Except that after a few weeks, something funny happened: I started intimidating myself out of running the game. First I realized that while I was a Trek fan, there was a lot I didn’t know — so I bought the Star Trek Encyclopedia and Star Trek Chronology…and then felt like I had to read both of them before I’d have a prayer of doing justice to Star Trek or to the GenCon event I’d played, or even just of making this a good game.

You see where this is headed, right?

I had forgotten one of the key tenets of good GMing: In order to run a fun game, you need confidence in yourself and your ability to run a fun game.

Six years later, I wrote about that on Treasure Tables — and six years later, I still hadn’t run my Star Trek game.

Fast forward to 2010, and I decided “Fuck it, I want to run this game whether it’s perfect or not.” This despite the fact that my group (all Star Trek fans) includes one of the authors of the excellent Decipher edition of the Star Trek RPG, Don Mappin, a Trek superfan who puts me to shame — and if that’s not intimidating as a GM, I don’t know what is!

Have I read the Chronology or the Encyclopedia? Nope. They’ve both come in handy as prep and table reference books, though. Have I read all of the rulebooks cover to cover? Nope, just the Player’s Guide and Narrator’s Guide. Do I always know what I’m doing? Hell, no!

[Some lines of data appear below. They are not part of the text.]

{"compound": "KBa7Fe2Ti3Nb3O24", "space_group": "R3m", "method": "PBEsol+U", "static relative permittivity": 142}
{"compound": "HfP2O6", "space_group": "Pa-3", "method": "DFT-r2SCAN", "static relative permittivity": 8}
{"compound": "orthorhombic Ga2Se5", "space_group": "P2_12_12, orthorhombic", "method": "r2SCANh", "static relative permittivity": 10}
{"compound": "rhombohedral LaBiAl2O6", "space_group": "R3, rhombohedral", "method": "r2SCANh", "static relative permittivity": 60}
{"compound": "tetragonal CaMg5Ta2O2N6", "space_group": "P4bm, tetragonal", "method": "DFT-r2SCAN", "static relative permittivity": 34}
{"compound": "MoO3", "space_group": "P-1", "method": "DFT-r2SCAN", "static relative permittivity": 28, "measured": "MoO3 (phase not stated): static permittivity = 12 (77 K, at 10 kHz)"}
{"compound": "Al3O3(PO4)", "space_group": "P31m", "method": "DFT-r2SCAN", "static relative permittivity": 6}
{"compound": "triclinic GeWO5", "space_group": "P-1, triclinic", "method": "r2SCANh", "static relative permittivity": 17}
{"compound": "CsLu2TaO6", "space_group": "C2/m", "method": "r2SCANh", "static relative permittivity": 13}
{"compound": "MnSiP5", "space_group": "P-1", "method": "DFT-r2SCAN", "static relative permittivity": 23}
{"compound": "monoclinic LaTaO4", "space_group": "C2/c, monoclinic", "method": "DFT-r2SCAN", "static relative permittivity": 22, "measured": "LaTaO4 (monoclinic P21/c): static permittivity = 21.2 (ceramic, 300 K, infrared reflectivity fit)"}
{"compound": "monoclinic HfO2", "space_group": "P2_1/c, monoclinic", "method": "PBE0", "static relative permittivity": 17, "measured": "static permittivity = 17 (monoclinic)"}
{"compound": "rhombohedral PbTiO3", "space_group": "R3m, rhombohedral", "method": "r2SCANh", "static relative permittivity": 192, "measured": "PbTiO3 (phase not stated): static permittivity = 200 (approximate, ceramic with PbTiO3 main phase)"}
{"compound": "orthorhombic NaCaPbInSe4", "space_group": "Imma, orthorhombic", "method": "DFT-r2SCAN", "static relative permittivity": 130}
{"compound": "rhombohedral MgAuInS3", "space_group": "R3m, rhombohedral", "method": "HSEsol", "static relative permittivity": 9}
{"compound": "orthorhombic Sc4TiO8", "space_group": "Amm2, orthorhombic", "method": "DFT-r2SCAN", "static relative permittivity": 24}
{"compound": "cubic Ga4GeS4", "space_group": "Pa-3, cubic", "method": "HSEsol", "static relative permittivity": 11}
{"compound": "Mg2Hf(CN2)N2", "space_group": "P-3m1", "method": "DFT-r2SCAN", "static relative permittivity": 26}
{"compound": "monoclinic Cu(BF4)F", "space_group": "P2_1/c, monoclinic", "method": "r2SCAN+U+rVV10, with HSE06's ε∞", "static relative permittivity": 4}
{"compound": "tetragonal AgBS2", "space_group": "I-42d, tetragonal", "method": "DFT-r2SCAN", "static relative permittivity": 9}
{"compound": "tetragonal Li3Ta3OS2F12", "space_group": "P4/n, tetragonal", "method": "r2SCANh", "static relative permittivity": 6}
{"compound": "triclinic TiSnF6", "space_group": "P1, triclinic", "method": "DFT-r2SCAN", "static relative permittivity": 22}
{"compound": "Cs2Rb3KTa2O8", "space_group": "R3", "method": "DFT-r2SCAN", "static relative permittivity": 7}
{"compound": "monoclinic Cu2B2TeSe3", "space_group": "P2_1, monoclinic", "method": "DFT-HSE06", "static relative permittivity": 9}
| formula | case | theory | calculated electronic band gap [eV] |
|---|---|---|---|
| (110)-oriented half-Heusler ScNiBi surface | slab thickness = 10.9 Å | HSE06 | 0.26 |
PBEsol predicts that In$_3$Sr (space group P6$_3$/mmc, hexagonal) has a volume of 27.1 Å³ per atom.
SevenNet-l3i5 (machine-learned potential) predicts that Ga3AlN4 (space group Cm) has a volume of 11.4 Å³ per atom.
MACE-MPA-0 (machine-learned potential) gives AlInN$_2$ (space group P3m1, trigonal) a volume of 13.2 Å³ per atom.
MACE-MPA-0 (machine-learned potential) gives ZrTaC$_2$ (space group R$\bar{3}$m, rhombohedral) a volume of 12.0 Å³ per atom.
PBE+D3(BJ) gives SnGeBiSb$_3$Te$_8$ (space group Cm, monoclinic) a volume of 31.4 Å³ per atom.
In the lab, SiS2 (I-42d) shows a volume of 21.34 Å³/atom (diffraction). PET-OMat-S+D3(BJ) (machine-learned potential) predicts that silicon disulfide (SiS$_2$) (space group Pa$\bar{3}$, cubic) has a volume of 15.3 Å³ per atom.
PBEsol predicts that AlGaP$_2$ (space group Cm, monoclinic) has a volume of 20.6 Å³ per atom.
Experiment gives ZnWO4 (P2/c) a volume of 11.03 Å³/atom (diffraction). PET-MAD-S 1.6 (machine-learned potential) gives zinc tungstate (ZnWO$_4$) (space group P2/c, monoclinic) a volume of 10.9 Å³ per atom.
SevenNet-l3i5 (machine-learned potential) gives Ga$_2$NP (space group R3m, rhombohedral) a volume of 16.3 Å³ per atom.
PBE gives VTiGe2 (space group Immm) a volume of 15.4 Å³ per atom.
PET-MAD-S 1.6 (machine-learned potential) predicts that Hf$_2$ZrN$_4$ (space group Fd$\bar{3}$m, cubic) has a volume of 13.2 Å³ per atom.
LDA predicts that PtNiSi$_2$ (space group Pmc2$_1$, orthorhombic) has a volume of 13.1 Å³ per atom.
tantalum nitride in P-6m2, hexagonal, freestanding [2-1-10]-oriented nanowire, 0.92 nm in diameter,, 18-atom Ta₉N₉ repeat unit, competing spin configuration, largest moment 0.25 μB, sum of moments 0.45 μB
functional: PBEsol on rescaled r2SCAN geometries
remark: functionals differ widely on its moments
E − E_ref per 18-atom cell (ref. = spin state with local moments up to 0.19 μB and a summed moment of 0.28 μB): 0.006 eV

But, and this is a big “but,” this is the best game I’ve ever run.

Unless they’re lying, my players love it. I love running it. I even enjoy prepping for it, which isn’t something I’m known for enjoying.

It’s not the best game I’ve ever run because I’m an amazing GM. I’m a good GM, and I have moments where I cross into amazing, but I wouldn’t characterize myself as an amazing GM.

It’s the best for two reasons: my players are jazzed about it, and were excited to play it, and on my side of the screen I said “Fuck it, let’s just have fun and not worry if it’s perfect.” It’s not perfect, but it’s a blast.

I have exactly two barometers for this game: 1) Are my players having fun? (and on the prep side, “Will this be fun for my players?”), and 2) Does it feel like Star Trek? If the answer to both of those questions is “Yes,” I’m doing it right.

So if you’ve been sitting on a homebrewed world, a super-campaign, a favorite RPG, a grand idea, or even just a game you don’t think you’re up to the challenge of running, the time has come to say (altogether now):

“Fuck it! It won’t be perfect, but let’s try it and just have fun.”

You may just find yourself running the best game of your life.